Tired

May 12, 2004 20:25

Wow.. Today has probably been the longest day of my life. Such a horrible sucky day. I didn't really want to be in school and I sure didn't want to go to work yet I still did. There's something wrong with me but i'm not to sure yet...I know something is because I have been very distracted and feeling useless and unwanted. I Feel as if I don't deserve the love that is being given to me by someone. Everything is so confusing and I wish I could fall asleep and never wake up. If only I could have one day to myself, one day to sleep and sit around doing nothing. My life is so hectic and stressed its not funny.
All I ever do now is wake up, go to school, go to work, come home and sleep..then get up and do it all over again. I miss being me. Carefree, happy, wild, and I miss having a social life outside of school. Most of my friends have betrayed me or just pushed me off to the side. I'm forgotten about or left out or just plain ignored.

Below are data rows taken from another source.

Relaxed structures: WGeSi

Films of WGeSi with (110) faces were cut to different thicknesses. Each has the bulk's composition, and bare surfaces. The in-plane lattice was held at the bulk's, and all atoms relaxed.

The (110) surface of WGeSi (I4mm), 4.6 Å film, relaxed in PBE (GPAW):
6
Lattice="4.6478 0 0 -2.3239 4.0428 0 0 0 15.3244" pbc="T T F"
Ge 2.324 2.638 6.146
Si 0 1.418 6.456
W 0 4.03 6.828
W 2.324 4.03 8.497
Si 2.324 1.418 8.868
Ge 0 2.638 9.178

Relaxed structures from a DFT study of the reaction SiCl2(g) → SiCl2* (addition to dangling bonds; the Si atom bridges the two sites) at the two atoms of one dimer (bare Ge and bare Ge) on clean Ge(001)-2×1

They can include metastable forms and reference structures, such as a clean host or a free molecule. Learned potentials proposed many of the starting structures, and made any amorphous part.

A slab (Cl2Ge112H32Si), relaxed in r2SCAN+rVV10 with the first 64 atoms held:
147
Lattice="16.001 0 0 0 16.001 0 0 0 27.5" pbc="T T F"
H 2 0.829 6
H 6 0.829 6
H 10.001 0.829 6
H 14.001 0.829 6
H 2 3.171 6
H 6 3.171 6
H 10.001 3.171 6
H 14.001 3.171 6
H 2 4.829 6
H 6 4.829 6
H 10.001 4.829 6
H 14.001 4.829 6
H 2 7.171 6
H 6 7.171 6
H 10.001 7.171 6
H 14.001 7.171 6
H 2 8.83 6
H 6 8.83 6
H 10.001 8.83 6
H 14.001 8.83 6
H 2 11.172 6
H 6 11.172 6
H 10.001 11.172 6
H 14.001 11.172 6
H 2 12.83 6
H 6 12.83 6
H 10.001 12.83 6
H 14.001 12.83 6
H 2 15.172 6
H 6 15.172 6
H 10.001 15.172 6
H 14.001 15.172 6
Ge 2 2 7
Ge 6 2 7
Ge 10.001 2 7
Ge 14.001 2 7
Ge 2 6 7
Ge 6 6 7
Ge 10.001 6 7
Ge 14.001 6 7
Ge 2 10.001 7
Ge 6 10.001 7
Ge 10.001 10.001 7
Ge 14.001 10.001 7
Ge 2 14.001 7
Ge 6 14.001 7
Ge 10.001 14.001 7
Ge 14.001 14.001 7
Ge 0 2 8.414
Ge 4 2 8.414
Ge 8.001 2 8.414
Ge 12.001 2 8.414
Ge 0 6 8.414
Ge 4 6 8.414
Ge 8.001 6 8.414
Ge 12.001 6 8.414
Ge 0 10.001 8.414
Ge 4 10.001 8.414
Ge 8.001 10.001 8.414
Ge 12.001 10.001 8.414
Ge 0 14.001 8.414
Ge 4 14.001 8.414
Ge 8.001 14.001 8.414
Ge 12.001 14.001 8.414
Ge 4.064 -0.001 9.823
Ge 7.99 0 9.825
Ge 12.064 -0.001 9.823
Ge 15.987 0 9.825
Ge 4.014 4.001 9.827
Ge 7.941 4.002 9.826
Ge 12.015 3.999 9.821
Ge 15.937 4 9.822
Ge 4.062 7.999 9.825
Ge 7.986 8 9.824
Ge 12.057 7.998 9.824
Ge 15.985 8.001 9.825
Ge 4.013 12.001 9.825
Ge 7.942 12.001 9.825
Ge 12.021 12.006 9.816
Ge 15.937 12.001 9.823
Ge 2.033 0 11.143
Ge 10.034 0.003 11.146
Ge 1.966 4 11.144
Ge 9.974 4.004 11.148
Ge 2.031 8.003 11.144
Ge 10.026 8.006 11.148
Ge 1.966 11.999 11.145
Ge 9.983 12.013 11.134
Ge 5.974 4 11.334
Ge 13.967 3.996 11.326
Ge 6.029 7.998 11.331
Ge 14.025 7.999 11.325
Ge 5.97 11.998 11.329
Ge 13.968 12.001 11.326
Ge 6.031 15.997 11.328
Ge 14.03 15.999 11.33
Ge 1.998 2 12.534
Ge 10.004 2.003 12.533
Ge 1.99 6.002 12.532
Ge 10.001 6.003 12.536
Ge 1.994 10 12.54
Ge 9.996 10.023 12.508
Ge 1.998 14.001 12.531
Ge 10 14.005 12.536
Ge 5.996 1.996 12.788
Ge 13.996 1.997 12.789
Ge 5.999 6.002 12.805
Ge 13.982 5.996 12.781
Ge 5.993 9.998 12.79
Ge 13.979 10 12.782
Ge 5.999 13.997 12.793
Ge 13.995 13.999 12.791
Ge 3.912 1.864 14.13
Ge 11.913 1.862 14.135
Ge 0.082 2.124 14.126
Ge 8.086 2.113 14.117
Ge 8.111 5.83 14.111
Ge 0.067 5.859 14.118
Ge 3.903 6.122 14.128
Ge 11.9 6.135 14.132
Ge 3.91 9.862 14.137
Ge 11.89 9.857 14.121
Ge 0.065 10.131 14.12
Ge 8.112 10.142 14.061
Ge 0.083 13.867 14.125
Ge 8.084 13.864 14.133
Ge 3.909 14.123 14.127
Ge 11.909 14.127 14.134
Ge 3.007 3.991 14.914
Ge 11.01 3.995 14.9
Ge 0.948 7.994 14.898
Ge 3.009 11.993 14.915
Ge 11.004 11.994 14.899
Ge 0.983 15.995 14.913
Ge 8.989 15.99 14.921
Ge 8.888 8.032 15.087
Ge 0.615 3.996 15.738
Ge 8.628 3.974 15.729
Ge 3.332 7.989 15.731
Ge 0.616 11.995 15.738
Ge 8.618 11.97 15.715
Ge 3.374 15.994 15.742
Ge 11.379 15.996 15.747
Ge 11.403 7.996 15.781
Si 7.761 8.02 17.122
Cl 6.207 9.221 17.64
Cl 7.904 6.55 18.515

Kas has been there for me and included me in a lot of new things. She is the one who introduced me to all of these new people, these people who do not judge me for what I look like, or the way I dress or what I've done in my life......Here I'll tell you all now:
I don't think i'm the prettiest of girls...hell i'm far from it. I dress the way I feel comfortable....sometimes I don't match....ok ok....most of the time I don't match. I love my hoodie...its the one and only thing I feel safe in. It could be 90* outside and i'd stil; have my hoodie with me. And my life...well lets see...I've had sex...Whoop-dee-doo! Yes I like having sex...and even infront of people but oh well!? God it's my life I live it how I live it nno one else can judge me till they've been in my shoes.

A little to much information for you? Well thats me also....I tend to just say useless info. out of the blue...or sometimes something way off topic but hey thats what makes me, me. I've never regreted anything i've done in the past and I still dont.